Yesterday was our 19th wedding anniversary. Can I get a whoop, whoop?!?!? It was also the last day of school….oh, GLORY HALLELUJAH, BRING ON SUMMER!!! Anyhoo, I decided to re-post a piece from my prior blog (now private). It is still very much applicable, almost 2 years later.
SUNDAY, JULY 10, 2011
I’ve been reflecting on marriage a lot lately. It seems there are marriages falling apart all around me. I shouldn’t be surprised, really….what with roughly 50% of marriages ending in divorce, however, it makes me sad everytime I hear it.

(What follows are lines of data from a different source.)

Calculated properties

| Compound | Space group | Case | Functional | Remark | Result |
|---|---|---|---|---|---|
| a-In-Ga-Zn-O (In:Ga:Zn = 1:3:2) containing an H_i defect | - | charge -1, as a hydroxyl whose O is bonded to Zn at 2.05 Å, Zn at 2.15 Å, In at 2.30 Å, with the next O 1.96 Å from H | r²SCAN | a learned potential made the glass; this method's wavenumbers just missed their lab check | calculated harmonic O-H stretch frequency 3633 cm⁻¹; bond length d(O-H) 0.970 Å; Bader charge of H 0.60 e |
| NH2 adlayer on Al-terminated RuAl(100) | - | 1.07 nm² cell | rev-vdW-DF2 | the surface itself rearranges | work function at a coverage of 14.0 per nm² 3.09 eV; average net Bader charge on each adsorbate at 14.0 nm^-2 -0.81 e |
| amorphous SiO2 of ordinary density, built by bond switching | - | reaction Si-O + NH3 → Si-NH2 + H-O of one molecule with one Si-O bond, at one 1.64 Å bond picked for a low product, with the attacked Si bonded to 4 O, and the leaving O to 2 Si at an angle of 143° to the bond, before the molecule comes | r2SCAN+rVV10 | the glass is a bond-switching model | net atomic charge on the attacked Si (Bader) 3.26 e; Bader charge on the leaving O atom -1.63 e |
| free pair of neutral phosphorus and mercury atoms | - | lowest electronic state found, spin-unrestricted | scalar-relativistic r2SCAN | - | Nα − Nβ at R = 0.6 Å 1; Nα − Nβ at R = 0.7 Å 1; Nα − Nβ at R = 0.8 Å 1; Nα − Nβ at R = 0.9 Å 1; Nα − Nβ at R = 1 Å 1; Nα − Nβ at R = 1.1 Å 1 |
| Rh(111) with a terrace O coverage of 1.0 nm⁻² | - | etch step *Rh + *O → RhO(g) (the Rh is an adatom, and takes O from the terrace), 0.99 nm² cell | rev-vdW-DF2//r2SCAN+rVV10 | not checked against measurements; its electronic state is in doubt; r2SCAN+rVV10's magnetism here may be an artefact; the open-shell product is less sure | overall barrier height with desorption, max(Ej − Ei) for state j after state i 4.43 eV |
| substitutional hydrogen on an oxygen site (H_O) in amorphous InGaZnO4 | - | - | HSE | a learned potential made the glass; not checked against measurements | standard deviation over vacancy sites of the energy change per H on trapping H from H2 gas, charge 0 for the empty and +1 for the filled vacancy, Fermi level at the conduction band minimum (CBM) 0.36 eV; standard deviation over vacancy sites of the energy change per H on trapping H from H2 gas, charge +2 for the empty and +1 for the filled vacancy, Fermi level at the conduction band minimum (CBM) 0.43 eV |
| C impurity at the bcc Mo Σ9 (114)[1-10] symmetric tilt GB | - | interstitial, 2.37 solute atoms per nm² | LAK + Landauer transport | the same calculation in r2SCAN missed its lab check on pure metals' clean boundaries; may not be converged | added area-specific resistance vs. the undoped boundary 0.094 fΩ m²; specific resistance 1.05 fΩ m²; 1 − T̄ (T̄ = mean electron transmission probability) 55.4 %; Landauer conductance per unit area 0.5280 ×10¹⁵ S/m² |
| monoclinic ZrO2 | P21/c | B on Zr's site, charge -1, B relaxed off the site, like an interstitial beside a vacancy, no free-carrier scattering, 1e20 defects/cm³ | HSE06 (partly with r2SCAN force constants) + T-matrix and Boltzmann transport | the same calculation in r2SCAN missed its lab check on dopants that give free carriers; the defect's scattering is probably a little low; the host's anharmonic force constants fit less well than usual | mode-averaged phonon-defect scattering rate at ν = 1.5 THz 6.6 ns⁻¹; mode-averaged phonon-defect scattering rate at ν = 2 THz 22 ns⁻¹; mode-averaged phonon-defect scattering rate at ν = 3 THz 96 ns⁻¹; mode-averaged phonon-defect scattering rate at ν = 4 THz 130 ns⁻¹; mode-averaged phonon-defect scattering rate at ν = 6 THz 170 ns⁻¹; mode-averaged phonon-defect scattering rate at ν = 8 THz 200 ns⁻¹ |
| monoclinic HfO2 | P21/c | S on O's site, charge +3, spin 1/2, on the O site with 3 Hf at a mean 2.08 Å, about C1 symmetry, nucleus: S with 2 O at 1.70 to 1.98 Å and 3 Hf at 2.49 to 2.84 Å, part of the defect and with the most spin | HSE | this charge is never the stable one; the sign means little, as η is near 1 | ³³S NQCC -51.2 MHz; EFG asymmetry (Vxx − Vyy)/Vzz 0.95 |
| Cl:Si(001)-2×1 | - | band of the Ge-Cl stretch of Cl bonded to Ge (one mode per cell) at the reacting site before the step SiCl2(g) + Cl* → SiCl3* (at a surface Ge atom next to Ge), 2.4 nm² cell | GGA-PBEsol | not checked against measurements | infrared band strength per cell for out-of-plane polarisation 7.5 km/mol |
| gas-phase ion-pair process e⁻ + Ga(O2CH)3 → Ga(O2CH)2⁺ + O2CH⁻ + e⁻ | - | - | ωB97M-V//ωB97X-D3(BJ) | not checked against measurements | 0 K thermochemical limit for the reaction 8.23 eV |
| gas-phase reaction YCl2Br → YCl2 + Br | - | - | ωB97M-V//PBE0-D3(BJ) | not checked against measurements | bond-breaking enthalpy at 298 K 446.3 kJ/mol; reaction Gibbs energy, ΔrG, at T = 298 K and p = 1 bar 409 kJ/mol; reaction Gibbs energy, ΔrG, at T = 500 K and p = 1 bar 382 kJ/mol; reaction Gibbs energy, ΔrG, at T = 700 K and p = 1 bar 355 kJ/mol |
| NO adsorbed on Ni/Si-terminated NiSi(111) | - | - | r2SCAN+rVV10//rev-vdW-DF2 | the same calculation in rev-vdW-DF2 missed its lab check | adsorption energy (negative values indicate binding) -2.98 eV; energy of formation from NH3(g), H2O(g) and H2(g) 1.47 eV |
| the reaction CH3CH(CH3)NCH* → CH3C(CH3)NCH* + H* on Si-terminated CoSi2(111) | - | - | harmonic transition-state theory on r2SCAN+rVV10//rev-vdW-DF2 | the same calculation in rev-vdW-DF2 missed its lab check on barriers | log10 of the forward rate constant in s⁻¹ at 200 °C 1.5; log10 of the forward rate constant in s⁻¹ at 300 °C 3.5; log10 of the forward rate constant in s⁻¹ at 400 °C 4.8; common logarithm of the rate constant of the back reaction in s⁻¹ per site, at 300 °C and unit coverages 4.6 |
| the reaction NO* → N* + O* on Si-terminated IrSi(011) (axes b < a < c) | - | - | harmonic transition-state theory on RPBE//rev-vdW-DF2 | - | log10 of the forward rate constant in s⁻¹ at 200 °C 8.8; log10 of the forward rate constant in s⁻¹ at 300 °C 9.6; log10 of the forward rate constant in s⁻¹ at 400 °C 10.1; common logarithm of the rate constant of the back reaction in s⁻¹ per site, at 300 °C and unit coverages 2.8 |
| bare Ru(0001) | - | reaction CoCp(CO)2 → Co(C5H5)(CO)* + CO* (CoCp(CO)2 = dicarbonyl(cyclopentadienyl)cobalt) at a full inhibitor layer of aniline (bound by aniline → C6H6N* + ½ H2; 1.9 per nm²), less one molecule per cell,, 1.57 nm² cell | r2SCAN+rVV10 | not checked against measurements | energy of the transition state with respect to the separated reactants -3.42 eV; Ea from the adsorbed state 0.59 eV; adsorbed-product state energy with respect to the isolated reactants -4.32 eV |
| amorphous TiO2 film surface with an areal OH density of 4.1/nm² | - | H2O adsorbed on a full inhibitor layer of butanethiol (bound by BuSH + OH* → C4H9S* + H2O; 2.7 per nm²), 1.46 nm² cell | transition-state theory on rev-vdW-DF2//r2SCAN+rVV10 | r2SCAN+rVV10 missed its lab check on layers' densities and losses; one patch of a glass that a learned potential made | Arrhenius Ea for molecular desorption at 250 °C 0.64 eV; log10 of the rate coefficient for molecular desorption in s⁻¹ at 150 °C 8.2; log10 of the rate coefficient for molecular desorption in s⁻¹ at 250 °C 9.7; log10 of the rate coefficient for molecular desorption in s⁻¹ at 350 °C 10.7; log10 of the rate coefficient for molecular desorption in s⁻¹ at 450 °C 11.3 |
| polar orthorhombic (Pca21) HfO2 with Ba on 3.12% of the cation sites and compensating vacancies on 1.56% of the O sites | - | clamped to the polar phase's (001) plane at +2% biaxial strain, in its own lowest orientation, one quasi-random Hf31BaO63 cell | HSE06 on r2SCAN+rVV10 geometries | not checked against measurements | energy of the highest filled state with respect to the polar Pca2_1 film's, with the anions as the alignment reference -0.09 eV; conduction band edge relative to that of the polar Pca21 film, with levels aligned at the anions 0.14 eV |
| the gas-phase dissociative electron attachment e⁻ + CaMe2 → CaMe + CH3⁻ | - | - | r2SCAN-D4//ωB97X-D3(BJ) | not checked against measurements | 0 K thermochemical limit for the reaction 2.05 eV |
| free pair of neutral oxygen and rubidium atoms | - | lowest electronic state found, relative to the separate atoms | scalar-relativistic MP2 | not checked against measurements | pair interaction energy at an interatomic distance of 1.6 Å 0.656 eV; pair interaction energy at an interatomic distance of 1.8 Å -1.506 eV; pair interaction energy at an interatomic distance of 2 Å -2.530 eV |
| reaction ZrCl4* → ZrCl3* + Cl* on Si-terminated ZrSi2(021) (axes c < a < b) | - | - | optB88-vdW//rev-vdW-DF2 | this method puts whole depositions too far uphill | ΔE of reaction with adsorbates at infinite separation -0.62 eV |
| polar orthorhombic (Pca21) HfO2 with Ba on 6.25% of the cation sites and Mo on 6.25% of the cation sites | - | stress-free, one quasi-random Hf28Ba2Mo2O64 cell | r2SCAN+rVV10 | - | density (ρ) 9.852 g/cc; effective polar phonon wavenumber 263 cm⁻¹ |
| β-trisilicon tetranitride | P63/m | point defect Mg_Si, charge -2, no free-carrier scattering, 1e20 defects/cm³, averaged over directions | r2SCAN + T-matrix and Boltzmann transport | this method missed its lab check on dopants that give free carriers; the defect's scattering is probably a little low; this method makes the pure crystal's conductivity far too high | lattice thermal conductivity (T = 300 K, boundary mean free path Λb = 20 nm) 17.9 W/(m·K); lattice thermal conductivity (T = 300 K, boundary mean free path Λb = 100 nm) 35.6 W/(m·K); lattice thermal conductivity (T = 300 K, boundary mean free path Λb = 1000 nm) 67.6 W/(m·K) |
| Ruddlesden-Popper-type Ca2SnO4 | - | stress-free, space group Pbca, the ideal Ruddlesden-Popper cell's axes a ≤ b, single domain at 0 K and fixed strain | r2SCAN+rVV10 with PBEsol's Born charges and ε∞ | not checked against measurements | b-axis large-signal dielectric constant κ for a ±1 MV/cm field swing 13.1; induced dipole moment per unit volume along b in a 1 MV/cm field 1.07 μC/cm²; energy storage density at 1 MV/cm along b 0.54 J/cm³ |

I was talking to my hubby about it, because, quite honestly I was just feeling so down about it and the fact that, as a friend, I truly wasn’t encouraging any of my friends (who are currently separated and heading in the D direction) to stay in their marriages. I suppose it would seem easy for me to stand up and say “Seriously??? come on. If I can do it, so can you.” The reality is that every situation is different. And that’s why I don’t say that. People might say it to me, but I can’t say it to them. We are all different people. In our situation, we’ve been fortunate enough to receive the graces of forgiveness, humility and courage to start over. We learned to communicate….and continue to practice, because we both still can’t quite get it “just right”….the bottom line is that we were both willing to work on the things that needed to change. To recognize that it’s a lifelong process. Much like faith. Our walk is one that needs daily tending, pruning, communication and open-ness. Marriage is the perfect opportunity to practice our Faith-walk.
These current separations and divorces among friends have reminded me that we all struggle. Behind closed doors with our family we become ridiculously unfair, unkind, impatient and rude. It’s easy to do and we rarely hear about it because it’s not shared until it’s all laid bare, naked and ugly for all the world to see. Why don’t we share more often? Are we that proud? Stubborn? Self-righteous? Blaming the other?
Marriage is hard. Communication and compromise are hard. It’s a full on marathon. Requiring endurance, focus and determination. If we don’t approach each task in love, our marriages will not survive. And then what legacy do we leave to our children? In this “Year of Marriage”, let us encourage one another in our marriages. Encourage and honestly guide those engaged couples. Newlyweds. Friends. Family. That we can receive strength and guidance from those who are long married. Let us re-prioritize our marriages and continually renew the love that got us here in the first place!
Carry on friends. Anything worth having is worth fighting for. Marriage takes effort. It takes TWO. And it’s worth it.